I never went on to formal college, but I took creative writing courses at two community colleges, in Santa Fe, NM. and Eugene, OR. 

What career did you plan during your education days

I always wanted to be a novelist, though for several years the allure of being a musician and songwriter wielded an equally strong pull.

What languages you can speak and write?

Primarily just English. I’ve taught myself a smattering of French, mostly so I could read Rimbaud in the original, and learned enough Spanish to get by when I worked in restaurants in New Mexico.

What is your biggest source of inspiration in life

Love of the human race, and belief in us and our potential. Without that, why write?

What hurts you most in this world

People being cruel to others, particularly for no reason (and what valid reason IS there, ever?) 

What is the biggest challenge you have faced? How did you overcome it?

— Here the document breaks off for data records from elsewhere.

H -3.076 1.776 11.772
H 0 1.776 11.772
H 3.076 1.776 11.772
H -7.69 4.44 11.772
H -4.614 4.44 11.772
H -1.538 4.44 11.772
H 1.538 4.44 11.772
H 4.614 4.44 11.772
H 7.69 4.44 11.772
H -3.076 7.104 11.772
H 0 7.104 11.772
H 3.076 7.104 11.772
H -3.076 1.776 15.632
H 0 1.776 15.632
H 3.076 1.776 15.632
H -7.69 4.44 15.632
H -4.614 4.44 15.632
H -1.538 4.44 15.632
H 1.538 4.44 15.632
H 4.614 4.44 15.632
H 7.69 4.44 15.632
H -3.076 7.104 15.632
H 0 7.104 15.632
H 3.076 7.104 15.632
C -3.076 1.776 16.702
C 0 1.776 16.702
C 3.076 1.776 16.702
C -7.69 4.44 16.702
C -4.614 4.44 16.702
C -1.538 4.44 16.702
C 1.538 4.44 16.702
C 4.614 4.44 16.702
C 7.69 4.44 16.702
C -3.076 7.104 16.702
C 0 7.104 16.702
C 3.076 7.104 16.702
Si 0 0 17.333
Si -4.614 2.664 17.333
Si -1.538 2.664 17.333
Si 1.538 2.664 17.333
Si 4.614 2.664 17.333
Si -6.152 5.328 17.333
Si -3.076 5.328 17.333
Si 0 5.328 17.333
Si 3.076 5.328 17.333
Si 6.152 5.328 17.333
Si -1.538 7.992 17.333
Si 1.538 7.992 17.333
C 0 0 19.227
C -4.614 2.664 19.227
C -1.538 2.664 19.227
C 1.538 2.664 19.227
C 4.614 2.664 19.227
C -6.152 5.328 19.227
C -3.076 5.328 19.227
C 0 5.328 19.227
C 3.076 5.328 19.227
C 6.152 5.328 19.227
C -1.538 7.992 19.227
C 1.538 7.992 19.227
Si -3.076 1.776 19.85
Si 0 1.776 19.85
Si 3.076 1.776 19.85
Si -7.69 4.44 19.85
Si -4.614 4.44 19.85
Si -1.538 4.44 19.85
Si 1.538 4.44 19.85
Si 4.614 4.44 19.85
Si 7.69 4.44 19.85
Si -3.076 7.104 19.85
Si 0 7.104 19.85
Si 3.076 7.104 19.85
C -3.076 1.776 21.738
C 0 1.776 21.738
C 3.076 1.776 21.738
C -7.69 4.44 21.738
C -4.614 4.44 21.738
C -1.538 4.44 21.738
C 1.538 4.44 21.738
C 4.614 4.44 21.738
C 7.69 4.44 21.738
C -3.076 7.104 21.738
C 0 7.104 21.738
C 3.076 7.104 21.738
Si -1.538 0.888 22.369
Si 1.538 0.888 22.369
Si -6.152 3.552 22.369
Si -3.076 3.552 22.369
Si 0 3.552 22.369
Si 3.076 3.552 22.369
Si 6.152 3.552 22.369
Si -4.614 6.216 22.369
Si -1.538 6.216 22.369
Si 1.538 6.216 22.369
Si 4.614 6.216 22.369
Si 0 8.88 22.369
C -1.538 0.888 24.262
C 1.538 0.888 24.262
C -6.152 3.552 24.262
C -3.076 3.552 24.262
C 0 3.552 24.262
C 3.076 3.552 24.262
C 6.152 3.552 24.262
C -4.614 6.216 24.262
C -1.538 6.216 24.262
C 1.538 6.216 24.262
C 4.614 6.216 24.262
C 0 8.88 24.262
Si -3.074 1.779 24.889
Si -0.006 1.768 24.875
Si 3.085 1.78 24.869
Si -4.607 4.443 24.881
Si -1.532 4.442 24.88
Si 1.537 4.441 24.88
Si 4.623 4.442 24.893
Si 7.675 4.444 24.914
Si -3.067 7.102 24.907
Si 0.002 7.097 24.919
Si 3.07 7.097 24.925
Si 1.538 9.763 24.892
C -0.011 1.754 26.739
C 3.108 1.794 26.744
C -1.512 4.442 26.739
C -3.078 1.819 26.765
C -7.682 4.436 26.77
C 1.544 4.423 26.765
C 4.637 4.449 26.789
C -4.598 4.461 26.759
C 7.645 4.458 26.815
C -3.048 7.096 26.82
C 0.011 7.083 26.829
C 3.069 7.082 26.875
Si 1.528 2.618 27.303
Si -6.14 5.343 27.312
Si -4.613 2.705 27.39
Si -1.52 2.678 27.384
Si -3.03 5.309 27.407
Si 0.012 5.281 27.421
Si 3.079 5.263 27.408
Si -4.572 7.994 27.385
Si -0.015 10.646 27.389
Si 6.122 5.433 27.465
Si -1.513 8.003 27.459
Si 1.523 8.007 27.49
O 1.487 2.538 28.923
O -6.08 5.471 28.942
O -1.547 2.754 28.986
O -4.63 2.899 29.006
O -2.831 5.231 29.033
O -0.061 10.514 28.987
O 4.772 2.759 29.058
O 3.075 4.878 29.086
O 0.08 4.994 29.094
O -1.348 8.07 29.087
O 1.359 8.126 29.116
N 5.746 5.676 29.22
Ge 4.729 4.323 29.851
Ta -0.053 8.974 30.243
Ta 1.457 3.924 30.297
Ta -1.71 4.33 30.319
Ge 5.331 7.252 30.253
Ta -6.502 6.04 30.642
O 2.628 2.588 31.099
O 7.676 4.499 31.126
O -7.933 5.038 31.071
O -2.842 3.04 31.168
O -0.027 3.553 31.305
O 2.057 5.37 31.418
O -5.201 5.085 31.593
N -1.71 5.686 31.646
N 4.855 4.358 31.68
N 4.097 7.21 31.656
O 0.013 7.813 31.816
Ge 6.597 4.365 32.44
Ge -5.428 3.493 32.468
Ta 3.508 5.433 32.621
Ta -1.004 6.67 33.026
O 6.547 6.009 33.083
O 1.304 1.617 33.362
N 2.327 9.112 33.397
O 2.589 4.056 33.597
N -2.234 8.396 33.636
O -1.088 2.79 33.787
O -4.092 3.662 33.778
Ta 0.766 3.485 33.938
N 0.24 5.46 34.117
Ta -2.775 2.212 34.152
Ta -7.262 5.398 34.213
O -2.4 5.912 34.26
O 4.052 6.263 34.31
O -5.508 5.989 34.661
Ta -3.837 5.304 35.219
Ge -2.839 8.508 35.358
O -8.464 4.96 35.548
O 6.164 6.473 35.686
O 0.841 3.511 35.754
O -2.507 3.663 35.771
N 4.864 3.947 36.015
Ta 0.608 5.576 36.134
Ta 4.363 5.793 36.193
O 2.372 5.981 36.227
O -3.46 7.019 36.294
O -0.094 7.272 36.28
O -1.631 9.348 36.328
O -4.585 4.524 36.811
Ta 0.128 9.219 37.023
Ge -3.346 3.32 37.301
O 1.959 8.542 37.291
N 4.747 7.26 37.651
Ta 4.571 2.86 37.807
O 3.694 4.796 38.028
O -8.611 5.396 38.184
N 0.502 4.898 38.295
Ta 3.22 8.074 38.535
N 2.67 2.563 38.58
N -2.43 4.075 38.679
O -4.387 6.465 38.681
O -0.577 8.356 38.654
O 5.946 3.525 38.828
Ge 2.167 4.317 38.878
Ge -0.716 3.939 39.326
O -5.226 4.16 39.365
Ta 1.357 1.257 39.483
O 2.461 6.774 39.664
N -0.007 2.399 39.797
Ta -3.539 5.274 39.828
Ta -1.722 8.467 40.043
O -2.507 6.805 40.382
O 2.404 4.612 40.753
O 7.298 4.889 40.909
O -1.45 4.553 40.995
O -7.992 5.292 40.979
O 4.799 6.429 41.235
O 2.572 1.916 41.286
O -0.214 8.15 41.252
O 4.919 3.741 41.409
O -4.103 4.698 41.527
Ta 2.966 6.452 41.564
O 2.869 8.33 41.59
Ge 5.878 5.16 41.832
Ta 3.258 3.394 42.258
Ge -7.642 6.06 42.543
Ge -5.316 4.034 42.551
Ge -1.492 4.484 42.742
Ge -0.04 8.828 42.814
N 2.99 5.234 43.222
N 0.115 10.57 43.409
O 1.615 2.464 43.482
O -4.603 2.769 43.547
O -1.523 2.862 43.472
N -6.201 5.296 43.451
O -0.093 5.258 43.497
O 6.163 5.394 43.509
O 4.359 2.664 43.615
O -2.835 5.317 43.558
O 1.336 7.934 43.57
O -1.49 8.127 43.577
Si 3.065 5.321 45.008
Si -1.545 2.687 45.124
Si 6.148 5.327 45.141
Si 0.002 10.645 45.153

Psychologists talk about the three possible responses to trauma and/or fear: Fight, flight or freeze. This is a simplified model, but I do think it holds some truth. I was always a “freezer”, which can create a real conundrum for someone who has the intense desire to make art and be expressive. I worked past it by breathing through the fear and refusing to let it still my creative voice. It was a journey of many small steps. It also, incidentally, inspired me to write my current novels from the point of view of a protagonist whose default position is “fight”.

If you had to live a day of your life as one of the living or dead personality, who would it be and why?

One of the “live fast, die young” musicians: Jimi Hendrix, Janis Joplin, Jim Morrison, Kurt Cobain… I’d like to experience life at that speed; also, the intensity of expression. I’ll go with Morrison, because I feel a closer philosophical resonance with him.

When did you start writing? What is the purpose of your writing?

I wrote my first novel at fifteen – tenth grade – not that it was anything remotely publishable! J It was very Tolkienesque; and like Tolkien, I created an imagined world for it and set another two novels within that world. I was excited by the way in which fantasies can illuminate our inner reality. Somewhere along the line, this dovetailed with my burgeoning interest in metaphysics, shamanism, dreams… I began to realize that all the magic within any fantasy story actually infuses the world that exists all around us. That became a new kind of aesthetic ideal for me in my writing, to pierce the veil and reveal that underlying magic, so that the stories pull it into a reader’s awareness.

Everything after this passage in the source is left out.